Islanders lead series 3-2.


The San Jose Sharks had the Los Angeles Kings on the brink, and yet still there was plenty of doubt in the minds of hockey fans everywhere. After all, this is the same team that just two years ago squandered a 3-0 series lead to the very same team. But this was not the case, as the Sharks finally rose from the moat, invaded the castle, and defeated the Kings.

It wouldn’t be without it’s share of scares though. After taking a 3-0 lead through the first 24 minutes, Patrick Marleau had a penalty shot, and it looked like the Kings were about to be eliminated from the playoffs in the first round since the Sharks in 2011. But, Marleau missed, and then Anze Kopitar, Jeff Carter, and Kris Versteeg all scored to rally the Kings to a 3-3 tie before the end of the period. And you could sense the fear in San Jose, the “not again” feeling in the players guts.

But Brent Burns stepped up and said, “Not this time!” and proceeded to assist both of San Jose’s next goals to give the Sharks a 5-3 lead, and San Jose would give a sigh of relief as they were on to the second round.

It was a game the Kings should have won, as they out Corsi’d the Sharks 63-38. However, Jonathan Quick wet the bed, and couldn’t bail out his team when they needed it. Burns finished the game with three 5v5 primary assists, a crazy game for a defenseman, while rookie Joonas Donskoi came up clutch with two goals, including the game winner.

Fun fact: With the conclusion of this series, Drew Doughty and Erik Karlsson now have equal consideration for the Norris, as neither player showed up in the playoffs (Doughty finished the series with one assist, which he got tonight on a slap shot that required a fluky double deflection to go in).

Sharks win series 4-1.


Another team facing elimination tonight, the Minnesota Wild were in a must win situation against the Dallas Stars.
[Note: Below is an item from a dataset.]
Calculated properties

| compound | case | functional | remark | result |
|---|---|---|---|---|
| a-Ta2O5 (4.7 OH/nm²) | HfCl4 adsorbed on a full inhibitor layer of aniline (bound by aniline + OH* → C6H6N* + H2O; 3.9 per nm²), less one molecule per cell,, in-plane cell area 1.27 nm² | r2SCAN+rVV10 | one patch of a glass that a learned potential made; the slab has a lower form | minimum Hf(molecule)–O(surface) distance 2.27 Å; vertical distance of the precursor's Hf above the undisturbed layer's highest heavy atom -0.7 Å; net charge of the adsorbed molecule by Bader charge analysis -0.11 e |
| β-Si3N4(0001) surface with OH and NH densities of 6.0 and 6.0 nm⁻², respectively | tetraisopropoxohafnium adsorbed, in-plane cell area 1.50 nm² | r2SCAN+rVV10 | the slab has a lower form | minimum Hf(molecule)–O(surface) distance 2.34 Å; minimum O(molecule)–H(surface) distance 1.77 Å; adsorption-induced elongation of the molecule's longest-stretched Hf-O bond 6 %; net charge of the adsorbed molecule by Bader charge analysis 0.04 e |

It required overtime, the Wild pulled it off, after blowing and overcoming leads, and they return home still alive in the series.
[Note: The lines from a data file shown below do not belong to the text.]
| compound | symmetry | case | method | remark | result | expt. |
|---|---|---|---|---|---|---|
| InAlO3 | R3c, no. 161 | (0001) biaxial strain, ε∥ = +4.5%, ε⊥ = 0 | SevenNet-l3i5 (machine-learned potential) | - | E_strain 58.87 meV/atom; mean in-plane normal stress in the tension-positive convention 17.94 GPa | - |
| Ge3P4 | Fd-3m, no. 227 | - | SevenNet-0 (machine-learned potential) | - | enthalpy of formation 0.1 eV/atom | - |
| WTiO4 | Cmmm, no. 65 | -1% uniaxial deformation along [100] | DFT-PBE | - | calculated energy band gap 0.0 eV | - |
| Ba3In2O6 | I4/mmm, no. 139 | -0.8% equibiaxial strain in (100) | DFT-PBE | - | effective mass of electrons 0.31 m_0 | - |
| Sc2CO | R3m, no. 160 | - | WC | - | calculated energy band gap 1.0 eV | - |
| Fe2Pt2Pd3 | I4/mmm, no. 139 | - | MACE-MPA-0 (machine-learned potential) | - | shear modulus (VRH average) 55.64 GPa; Hill-averaged Young's modulus 150.9 GPa; elastic stiffness coefficient c11 264.2 GPa; elastic stiffness coefficient c12 91.06 GPa; elastic stiffness coefficient c13 165.1 GPa; elastic stiffness coefficient c33 199.3 GPa | - |
| SnTi3Se8 | P-4, no. 81 | - | PET-MAD-S 1.6 (machine-learned potential) | - | shear modulus (VRH average) 9.10 GPa; Hill-averaged Young's modulus 22.22 GPa; elastic stiffness coefficient c11 22.99 GPa; elastic stiffness coefficient c12 1.98 GPa; elastic stiffness coefficient c13 12.59 GPa; elastic stiffness coefficient c33 26.70 GPa | - |
| TiCr3Al2C2 | P3m1, no. 156 | - | PET-OMat-S (machine-learned potential) | - | enthalpy of formation -0.3 eV/atom | - |
| rock salt KCl | Fm-3m, no. 225 | - | PW91 | - | mean atomic volume 32 A^3/atom | volume = 30.94 Å³/atom (diffraction) |
| fluorite-type ScH2 | - | - | DFT-PBEsol | without LO-TO splitting | highest Γ-point phonon frequency 1208 cm^-1 | - |
| HfZrCN | R3m, no. 160 | +2% equibiaxial strain in (0001) | DFT-PBE | - | strain along the (0001) plane normal -1.203 % | - |
| LiLaHfZrO6 | I-4, no. 82 | - | DFT-r2SCAN | - | calculated energy band gap 4.3 eV | - |
| Cd6SeSTe4 | P3, no. 143 | +1.2% uniaxial deformation along [1-100] | DFT-r2SCAN | - | avg. transverse strain εT -0.419 % | - |
| mullite-type Bi2Al4O9 | - | - | DFT-PBE | - | orientationally averaged effective hole mass (harmonic average) 2.169 m_0 | - |
| YCl3 | P63/m, no. 176 | -0.8% uniaxial deformation along [0001] | DFT-r2SCAN | doubtful | orientationally averaged effective hole mass (harmonic average) 1.257 m_0 | - |
| SiSn | Fm-3m | +1.5% biaxial strain in the (001) plane, other dimensions held | DFT-PBE | - | DOS within ~0.2 eV of EF 0.555 states/eV per atom; ⟨vF⟩ 12.47 10⁵ m/s; E_strain 5.841 meV/atom; mean in-plane normal stress in the tension-positive convention 2.575 GPa | - |
| VMo2CrN4 | P-6m2, no. 187 | - | DFT-PBEsol | - | mean atomic volume 9 A^3/atom | - |
| GaTaC2 | P63mc, no. 186 | cell parameters taken from GaVC2 | DFT-r2SCAN | - | calculated direct band gap 1.381 eV | - |
| CaMgS2 | R-3m, no. 166 | - | HSE06@PBE | - | calculated direct band gap 4.881 eV | - |
| Li4NbO4 | I4/m, no. 87 | P = 12 GPa | DFT-PBEsol | - | DOS within ~0.2 eV of EF 0.027 states/eV per atom | - |
| CuGaTi2O6 | R3, no. 146 | - | DFT-PBE | doubtful | orientationally averaged effective hole mass (harmonic average) 5.385 m_0 | - |
| Sc2Y2Al3N7 | Cm, no. 8 | - | PET-OMAD-S (machine-learned potential) | - | enthalpy of formation -1.5 eV/atom | - |
| ordered Co2Hf0.5Zr0.5Si2 | C2/m, no. 12 | +1.5% equibiaxial strain in (100) | DFT-PBE | - | mean atomic volume 14 A^3/atom | - |
| AlB2-type VB2 | P6/mmm, no. 191 | - | DFT-r2SCAN | - | elastic stiffness coefficient c13 123.1 GPa; elastic stiffness coefficient c33 513.1 GPa; elastic stiffness coefficient c44 234.2 GPa; Voigt-Reuss-Hill Poisson ratio ν_VRH 0.163; polycrystalline longitudinal sound velocity 11.11 km s⁻¹; transverse wave speed cT in a polycrystalline solid 7.046 km s⁻¹ | - |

The Wild started off strong, as they scored twice within the first six minutes of the game thanks to Mikael Granlund and Jordan Schroeder. However, Johnny Oduya scored late in the first to cut the lead in half. After a scoreless second, five goals were scored in the third, including one from each team in the first two minutes, and a Mikko Koivu goal with three minutes left. Koivu continued the heroics in overtime, as he deflected a Ryan Suter shot to give the Wild the victory.

After a solid start in game 4, Antti Niemi finished the game with a brutal .792 save %. Meanwhile, despite allowing four goals, Devan Dubnyk finished with a .902 save %. The Stars had a Corsi advantage of 86-46, even though they lost (a noticeable trend tonight). Not a single player on the Wild bench had a positive Corsi differential.
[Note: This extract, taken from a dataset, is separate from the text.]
Simulation summary

Formula	Space group	System	Functional	Remark	Result
S atom adsorbed on the clean Ir(111) surface	-	areal density of adsorbates: 0.98 nm⁻²	vdW-DF2	the same calculation in r2SCAN+rVV10 missed its lab check	E_slab+ads − E_slab − E_ads,free -4.51 eV
CF3⁻ + CF3CO fragmentation channel in DEA to gaseous (CF3)2CO	-	parent molecule: hexafluoroacetone	CCSD(T)//ωB97X-D3(BJ)	not checked against measurements	thermochemical threshold at 0 K 1.76 eV
InGaZnO4 in a low-density amorphous state at 5.53 g/cm³	-	O atom (bonded to 1 In, 1 Ga and 1 Zn; 3.38 Å from the defect) at interstitial H (charge +1; as a hydroxyl; nearest metals Ga at 2.3 Å, Zn at 2.6 Å, Zn at 2.7 Å, Ga at 2.9 Å and In at 3.1 Å)	r2SCAN	such values missed their lab check; a learned potential made the glass	¹⁷O NMR quadrupolar coupling parameter C_Q 4.49 MHz; η (EFG) 0.58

Trivia time: Who led the Stars forwards in ice time? If you guessed Jamie Benn, you’re wrong, as his 22:26 TOI was second to Patrick Sharp’s 23:19. In fact, Sharp was second on the team, after John Klingberg’s 26:21.

Stars lead 3-2.



3. Joonas Donskoi

Donskoi scored two goals for the Sharks in the win, including an impressive job of muscling out his opponent, passing off the puck, and getting to net for the game winning goal.

2. Mikko Koivu

Like Donskoi, Koivu scored two goals. However, the Wild captain one-upped Donskoi by scoring the game tying and winning goals to keep his team alive.

1. Michal Neuvirth

He stood on his head while the rest of the Flyers sat on their butts.